• WORK REQUIRED:
What does the source text on hydrogen permeation in Ni-BCY membranes say on these points?
1. In which publication did the paper appear?
2. What was varied to prepare two types of cermet membranes with different oxide grain sizes?
3. Which membrane showed the higher hydrogen flux?

Research paper by S.-J. Song, J.-H. Moon, H.-S. Park, S. E. Dorris, U. Balachandran

Indexed on: 02 Aug '07Published on: 02 Aug '07Published in: Ionics



Abstract

The effect of metal-to-oxide grain boundary layer in \( {\text{Ni}} - {\text{BaCe}}_{{0.8}} {\text{Y}}_{{0.2}} {\text{O}}_{{3 - \delta }} \) (BCY) cermet membrane on hydrogen permeation was studied by applying the different size of oxide grain on Ni-BCY membranes. Two types of cermet membranes having different grain size of oxide were prepared by using different starting particle size of oxide powder. The hydrogen flux of coarse-oxide-grain membrane showed higher flux than that of small-oxide-grain membrane. It was understood that the negative potential at metal-to-oxide grain boundary, reference to the bulk oxide (\( \phi _{0} < \phi _{\infty } = 0 \)), was developed, and the accumulation of the effectively positively charged protons may occur at the grain boundary layer (space charge layer), which may result in providing highly conductive proton path by shifting the charge neutrality condition from \( {\left[ {OH^{ \bullet }_{O} } \right]} = {\left[ {Y^{/}_{{Ce}} } \right]} \) to \( {\left[ {OH^{ \bullet }_{O} } \right]} = n \).

• INFORMATION PROVIDED:
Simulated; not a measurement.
{"formula": "CaPt2AuO6", "space_group": "Cmmm", "property": "orbital make-up of the electronic states", "method": {"name": "r²SCAN, with Löwdin's projections of the states", "program": "our DFT code", "known_error": "In our tests on 61 crystals, our DFT code and VASP agreed within 0.05 eV on a centre and 1 point on a share nine times in ten, but another choice of orbitals often changes a share by 10 to 60% of itself, and typically moves a centre by 0.1 eV, or by 0.3 for an early metal's d and 0.7 for a metal's p."}, "notes": ["Our DFT code projects the states on free atoms' orbitals, made orthogonal by Löwdin's method, and our own script averages over energy, so counts and shares are approximate.", "A shell's centre is the mean energy of the middle 80% of its filled states, over all its element's atoms, and its marks are the means around their 10% and 90% points. Its count includes its share of the bonds, so a formally empty shell has one too.", "What a shell has below the lowest energy that is counted, as in the 2s bands of N, O and F, is left out, so its count can be short.", "Energies are from the Fermi level, and states are counted down to −12 eV. A shell may have gaps between its marks, so its centre is a mean and needn't be a level. Weight in a distant band can pull a mark far out, and the centre too.", "Densities of states are of both spins, and are converged to about 5%, except beside narrow peaks and in dips. Those at the Fermi level are averaged over about 0.1 eV, so beside a steep edge they take in its tail.", "The rest of the states lies in shells that aren't named, such as most elements' outer s, or in no orbital, as between the atoms. Most metals' empty p shells aren't projected on, so their neighbours' counts and shares take in part of that weight.", "The empty d shell of Ca is projected on for the shares, and not for the counts.", "The d shell of Ca is wide enough to take in part of the neighbours' states, so its weight at the Fermi level can be too high.", "These states are calculated without spin–orbit coupling, which would split Au 5d and Pt 5d."], "structure": {"cell": {"a": 7.213, "b": 10.245, "c": 3.334}, "sites": [["Ca", "2a", 0, 0, 0], ["Pt", "4f", 0.25, 0.25, 0.5], ["Au", "2b", 0.5, 0, 0], ["O", "4j", 0, 0.1605, 0.5], ["O", "8p", 0.2056, 0.3661, 0]], "relaxed_in": "r²SCAN", "starting_structure": "a calculated one, made by putting other elements into a structure from the Materials Project or the Crystallography Open Database and relaxing it with the learned potential PET-OMat"}, "values": {"filled_shells": {"Pt 5d": {"electrons_per_atom": 7.8, "centre_eV": -4.48, "lower_mark_eV": -8.0, "upper_mark_eV": -1.6}, "Au 5d": {"electrons_per_atom": 8.9, "centre_eV": -5.55, "lower_mark_eV": -8.4, "upper_mark_eV": -3.1}, "O 2p": {"electrons_per_atom": 5.0, "centre_eV": -5.15, "lower_mark_eV": -8.3, "upper_mark_eV": -2.1}}, "states_at_the_fermi_level_per_eV_per_atom": 0.23, "mean_states_per_eV_per_atom_in_ranges_from_the_fermi_level": {"−1.5 to 0 eV": 0.19, "−0.3 to 0 eV": 0.19, "0 to 0.3 eV": 0.35, "0 to 1.5 eV": 0.33}, "shares_at_the_fermi_level_percent": {"Pt 5d": 42, "O 2p": 31, "Au 5d": 11, "Ca 3d": 1, "the rest": 14}, "states_at_the_fermi_level_per_eV_per_atom_of_its_element": {"Ca 3d": 0.03, "Pt 5d": 0.49, "Au 5d": 0.26, "O 2p": 0.12}}, "ground_state": {"method": "r²SCAN", "program": "our DFT code", "energy_above_hull_meV_per_atom": 58, "magnetic_order": "none"}, "notes_on_the_results": {"notes": ["Within 1.5 eV of the Fermi level the density of states, per eV and atom and averaged over about 0.1 eV, is highest (0.50) at +1.40 eV. Within 1.5 eV of the Fermi level it is lowest (0.005) at −0.70 eV."]}, "run_times": {"this_property": ["Our DFT code, r²SCAN single point with density of states, 2 runs (10 atoms, 396 k-points, 2,420-point k-mesh for the density of states): 19 to 23 s each on 16 vCPUs (AMD EPYC).", "Of these, the runs added for the analysis of the shells (methods run: r²SCAN) used 5.1 vCPU-minutes.", "Of these, the runs added for the analysis of the Fermi level (methods run: r²SCAN) used 6.1 vCPU-minutes.", "A calculation may also rest on runs that weren't added for it."]}}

• RESPONSE AREA:
1. Ionics.
2. The starting particle size of the oxide powder.
3. The coarse-oxide-grain membrane.